Exercise goal ▸
Check the three statements here against the post about EventID 4502 below, answering each with yes or no and quoting the exact words that decide it. 1. The author had made many dynamically populated groups without errors before this one. 2. The SCOM-environment had undergone several changes besides the move of the OpsMgr-database. 3. On a freshly installed SQL 2005 server, the execution of usercode in the .NET Framework is enabled by default.

Document segment ▸
::::::::
Thursday, February 26, 2009

EventID 4502

This post is in addition to an earlier post about moving the OpsMgr-database to another SQL-server. It seems that there is one more thing which needs to be done.

Normally when one creates a group which will be dynamically populated and this group is being saved, all is well. So it was until I moved the OpsMgr-database to another SQL-server. When I made a new group and configured this group to be dynamically populated and tried to save this group, I got this error message:


I was a bit suprised at first but since I had created many dynamically populated groups already without any error I knew the error had to be related with the move of the OpsMgr-database. More over since that was the only change in the SCOM-environment.

The OpsMgr eventlog showed this event:


How nice! This event told me what was wrong: The execution of usercode in the .NET Framework is disabled. And that is default on a freshly installed SQL 2005 server. When one installs OpsMgr this feature is enabled. But in this case that is a different SQL-server now.
::::::::
Exercise data ▸
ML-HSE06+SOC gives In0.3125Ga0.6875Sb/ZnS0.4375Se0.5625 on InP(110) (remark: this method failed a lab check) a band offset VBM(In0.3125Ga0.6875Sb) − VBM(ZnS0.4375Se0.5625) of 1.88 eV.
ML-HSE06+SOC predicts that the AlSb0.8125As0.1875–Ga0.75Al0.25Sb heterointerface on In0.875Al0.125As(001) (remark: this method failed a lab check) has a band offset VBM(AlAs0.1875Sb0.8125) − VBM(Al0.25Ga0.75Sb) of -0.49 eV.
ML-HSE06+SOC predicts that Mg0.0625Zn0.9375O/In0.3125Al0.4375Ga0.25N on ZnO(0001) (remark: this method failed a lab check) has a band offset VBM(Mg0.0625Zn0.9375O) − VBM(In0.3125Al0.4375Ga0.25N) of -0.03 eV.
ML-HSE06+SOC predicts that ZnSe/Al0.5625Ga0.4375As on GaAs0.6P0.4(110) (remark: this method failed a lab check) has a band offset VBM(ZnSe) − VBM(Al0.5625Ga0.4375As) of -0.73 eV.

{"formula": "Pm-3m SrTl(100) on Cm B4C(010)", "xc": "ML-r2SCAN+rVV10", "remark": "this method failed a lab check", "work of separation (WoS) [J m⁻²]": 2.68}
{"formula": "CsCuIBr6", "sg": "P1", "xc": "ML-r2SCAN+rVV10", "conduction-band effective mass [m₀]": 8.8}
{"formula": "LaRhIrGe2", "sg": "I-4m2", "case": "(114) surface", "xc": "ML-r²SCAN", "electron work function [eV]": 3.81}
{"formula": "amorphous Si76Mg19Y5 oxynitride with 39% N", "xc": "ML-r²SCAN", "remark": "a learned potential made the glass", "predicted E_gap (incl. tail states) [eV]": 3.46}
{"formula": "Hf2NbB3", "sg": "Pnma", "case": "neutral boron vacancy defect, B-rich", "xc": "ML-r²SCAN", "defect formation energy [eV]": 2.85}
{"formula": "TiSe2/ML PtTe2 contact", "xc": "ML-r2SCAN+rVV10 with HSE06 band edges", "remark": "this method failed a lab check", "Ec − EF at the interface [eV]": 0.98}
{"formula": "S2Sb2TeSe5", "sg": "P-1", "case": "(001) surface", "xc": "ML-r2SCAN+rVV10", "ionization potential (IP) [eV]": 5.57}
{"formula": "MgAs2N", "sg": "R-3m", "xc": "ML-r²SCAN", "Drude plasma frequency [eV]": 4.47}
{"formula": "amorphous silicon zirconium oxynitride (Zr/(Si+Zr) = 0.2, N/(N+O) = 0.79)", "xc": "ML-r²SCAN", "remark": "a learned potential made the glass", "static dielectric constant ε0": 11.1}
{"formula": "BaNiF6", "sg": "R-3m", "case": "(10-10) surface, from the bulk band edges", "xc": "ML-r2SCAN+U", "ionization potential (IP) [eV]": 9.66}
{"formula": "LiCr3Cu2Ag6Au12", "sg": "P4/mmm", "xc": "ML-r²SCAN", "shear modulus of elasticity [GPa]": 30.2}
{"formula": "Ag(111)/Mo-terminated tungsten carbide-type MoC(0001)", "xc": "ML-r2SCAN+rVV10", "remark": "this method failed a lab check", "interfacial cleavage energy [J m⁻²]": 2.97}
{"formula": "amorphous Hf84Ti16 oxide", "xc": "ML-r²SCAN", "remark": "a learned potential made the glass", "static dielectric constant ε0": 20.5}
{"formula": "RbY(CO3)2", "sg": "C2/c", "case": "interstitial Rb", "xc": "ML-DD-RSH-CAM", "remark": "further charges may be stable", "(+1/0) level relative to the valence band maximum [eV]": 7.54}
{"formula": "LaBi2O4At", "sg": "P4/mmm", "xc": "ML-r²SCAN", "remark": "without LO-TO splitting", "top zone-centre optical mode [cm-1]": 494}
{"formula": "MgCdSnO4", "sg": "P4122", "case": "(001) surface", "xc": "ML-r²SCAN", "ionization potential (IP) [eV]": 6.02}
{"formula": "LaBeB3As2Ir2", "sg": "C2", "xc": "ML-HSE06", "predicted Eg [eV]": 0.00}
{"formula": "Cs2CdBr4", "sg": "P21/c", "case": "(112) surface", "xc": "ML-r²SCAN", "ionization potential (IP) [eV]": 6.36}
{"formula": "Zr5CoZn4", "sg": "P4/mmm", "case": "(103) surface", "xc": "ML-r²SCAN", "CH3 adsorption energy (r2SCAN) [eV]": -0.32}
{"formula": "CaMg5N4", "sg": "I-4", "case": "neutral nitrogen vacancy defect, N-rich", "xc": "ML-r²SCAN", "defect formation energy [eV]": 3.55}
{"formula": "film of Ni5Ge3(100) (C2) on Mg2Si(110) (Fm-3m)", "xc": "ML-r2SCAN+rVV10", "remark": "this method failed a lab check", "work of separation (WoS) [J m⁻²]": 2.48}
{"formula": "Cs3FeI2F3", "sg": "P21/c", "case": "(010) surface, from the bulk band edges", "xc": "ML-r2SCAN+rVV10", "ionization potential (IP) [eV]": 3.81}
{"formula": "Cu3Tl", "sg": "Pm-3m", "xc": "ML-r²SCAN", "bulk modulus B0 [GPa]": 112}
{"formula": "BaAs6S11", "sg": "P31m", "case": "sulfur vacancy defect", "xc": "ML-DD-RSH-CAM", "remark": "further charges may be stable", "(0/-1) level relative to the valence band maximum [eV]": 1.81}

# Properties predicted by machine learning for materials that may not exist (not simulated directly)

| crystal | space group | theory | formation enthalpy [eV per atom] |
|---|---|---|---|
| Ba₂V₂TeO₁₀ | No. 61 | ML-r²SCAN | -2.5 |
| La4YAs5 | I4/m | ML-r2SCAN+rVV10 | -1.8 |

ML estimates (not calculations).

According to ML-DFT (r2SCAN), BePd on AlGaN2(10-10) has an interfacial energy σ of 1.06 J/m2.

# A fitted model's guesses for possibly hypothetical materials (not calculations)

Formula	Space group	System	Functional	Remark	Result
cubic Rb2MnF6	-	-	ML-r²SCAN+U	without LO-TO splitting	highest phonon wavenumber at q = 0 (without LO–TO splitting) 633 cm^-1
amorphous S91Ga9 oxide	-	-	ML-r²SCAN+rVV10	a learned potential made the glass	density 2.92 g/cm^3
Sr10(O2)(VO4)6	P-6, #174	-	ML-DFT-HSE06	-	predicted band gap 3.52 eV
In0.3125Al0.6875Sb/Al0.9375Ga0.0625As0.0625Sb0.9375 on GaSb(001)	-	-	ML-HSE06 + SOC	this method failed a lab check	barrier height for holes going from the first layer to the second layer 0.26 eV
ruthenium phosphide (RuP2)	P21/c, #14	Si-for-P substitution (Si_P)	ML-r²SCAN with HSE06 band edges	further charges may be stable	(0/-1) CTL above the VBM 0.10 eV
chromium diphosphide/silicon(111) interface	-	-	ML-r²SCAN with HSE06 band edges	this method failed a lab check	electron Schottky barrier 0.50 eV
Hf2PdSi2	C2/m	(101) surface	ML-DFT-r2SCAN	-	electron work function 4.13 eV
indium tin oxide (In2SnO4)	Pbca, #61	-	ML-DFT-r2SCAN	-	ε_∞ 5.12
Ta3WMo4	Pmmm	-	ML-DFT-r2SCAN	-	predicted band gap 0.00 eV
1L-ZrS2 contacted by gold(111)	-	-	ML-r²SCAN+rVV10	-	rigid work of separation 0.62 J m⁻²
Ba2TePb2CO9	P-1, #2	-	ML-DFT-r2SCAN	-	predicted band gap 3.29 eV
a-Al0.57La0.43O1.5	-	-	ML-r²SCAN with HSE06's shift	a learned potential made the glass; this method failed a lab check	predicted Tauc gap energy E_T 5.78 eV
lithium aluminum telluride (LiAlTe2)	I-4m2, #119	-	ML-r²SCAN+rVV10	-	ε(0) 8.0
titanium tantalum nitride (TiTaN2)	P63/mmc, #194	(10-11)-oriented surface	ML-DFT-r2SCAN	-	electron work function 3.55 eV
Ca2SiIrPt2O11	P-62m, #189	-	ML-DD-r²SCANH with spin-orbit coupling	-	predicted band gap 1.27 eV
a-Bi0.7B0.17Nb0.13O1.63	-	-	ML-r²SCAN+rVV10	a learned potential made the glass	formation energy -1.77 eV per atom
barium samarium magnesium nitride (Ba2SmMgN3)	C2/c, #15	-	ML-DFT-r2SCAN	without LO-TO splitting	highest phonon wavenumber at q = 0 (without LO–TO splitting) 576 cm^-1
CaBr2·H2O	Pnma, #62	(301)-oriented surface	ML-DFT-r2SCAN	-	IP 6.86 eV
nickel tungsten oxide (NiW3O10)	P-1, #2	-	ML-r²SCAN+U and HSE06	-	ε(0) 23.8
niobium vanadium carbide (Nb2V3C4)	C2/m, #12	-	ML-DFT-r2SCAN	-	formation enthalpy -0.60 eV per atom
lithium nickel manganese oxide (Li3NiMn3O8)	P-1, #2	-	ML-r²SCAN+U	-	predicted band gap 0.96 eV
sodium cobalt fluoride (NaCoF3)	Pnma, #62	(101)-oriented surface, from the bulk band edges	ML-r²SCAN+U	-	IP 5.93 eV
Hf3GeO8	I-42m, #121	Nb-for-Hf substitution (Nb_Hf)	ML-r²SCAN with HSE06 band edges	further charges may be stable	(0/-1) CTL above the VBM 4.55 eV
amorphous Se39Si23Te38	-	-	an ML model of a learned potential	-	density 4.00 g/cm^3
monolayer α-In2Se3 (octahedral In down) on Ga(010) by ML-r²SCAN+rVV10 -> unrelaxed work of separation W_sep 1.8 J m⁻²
::::::::
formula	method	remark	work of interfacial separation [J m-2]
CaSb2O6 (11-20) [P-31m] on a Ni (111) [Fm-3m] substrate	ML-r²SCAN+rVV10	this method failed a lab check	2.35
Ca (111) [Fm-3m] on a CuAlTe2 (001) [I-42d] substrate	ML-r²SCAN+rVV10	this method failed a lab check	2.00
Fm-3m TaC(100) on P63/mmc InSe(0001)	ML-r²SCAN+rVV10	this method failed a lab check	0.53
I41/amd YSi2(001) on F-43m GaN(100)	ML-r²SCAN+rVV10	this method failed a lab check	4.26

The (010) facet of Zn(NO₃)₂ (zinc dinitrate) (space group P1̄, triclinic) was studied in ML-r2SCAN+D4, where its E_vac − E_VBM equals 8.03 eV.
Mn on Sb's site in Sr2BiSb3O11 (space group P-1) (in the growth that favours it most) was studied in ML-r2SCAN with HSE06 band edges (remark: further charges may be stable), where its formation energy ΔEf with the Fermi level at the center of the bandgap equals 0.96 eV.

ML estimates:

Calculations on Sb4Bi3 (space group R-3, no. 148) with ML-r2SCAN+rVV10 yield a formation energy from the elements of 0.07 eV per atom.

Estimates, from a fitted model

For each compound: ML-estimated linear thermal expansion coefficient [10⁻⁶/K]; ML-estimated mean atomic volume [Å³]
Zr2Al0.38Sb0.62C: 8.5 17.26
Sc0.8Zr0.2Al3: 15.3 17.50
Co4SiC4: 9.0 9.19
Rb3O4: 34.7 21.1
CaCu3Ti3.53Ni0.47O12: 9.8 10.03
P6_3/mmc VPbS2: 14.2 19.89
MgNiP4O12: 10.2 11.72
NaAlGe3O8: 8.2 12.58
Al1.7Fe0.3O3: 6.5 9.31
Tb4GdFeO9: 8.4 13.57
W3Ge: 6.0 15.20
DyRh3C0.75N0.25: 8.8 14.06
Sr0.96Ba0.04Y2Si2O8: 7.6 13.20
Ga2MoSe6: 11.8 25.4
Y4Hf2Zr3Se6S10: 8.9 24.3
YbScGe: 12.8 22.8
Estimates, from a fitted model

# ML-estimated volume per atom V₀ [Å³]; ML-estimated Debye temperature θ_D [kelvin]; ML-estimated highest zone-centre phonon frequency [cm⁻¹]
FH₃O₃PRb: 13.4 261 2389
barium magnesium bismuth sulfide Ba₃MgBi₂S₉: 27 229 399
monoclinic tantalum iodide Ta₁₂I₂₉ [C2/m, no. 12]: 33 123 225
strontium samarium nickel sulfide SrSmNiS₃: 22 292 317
::::::::
Answer for this exercise ▸
1. Yes: "I had created many dynamically populated groups already without any error"
2. No: "that was the only change in the SCOM-environment"
3. No: "The execution of usercode in the .NET Framework is disabled. And that is default on a freshly installed SQL 2005 server."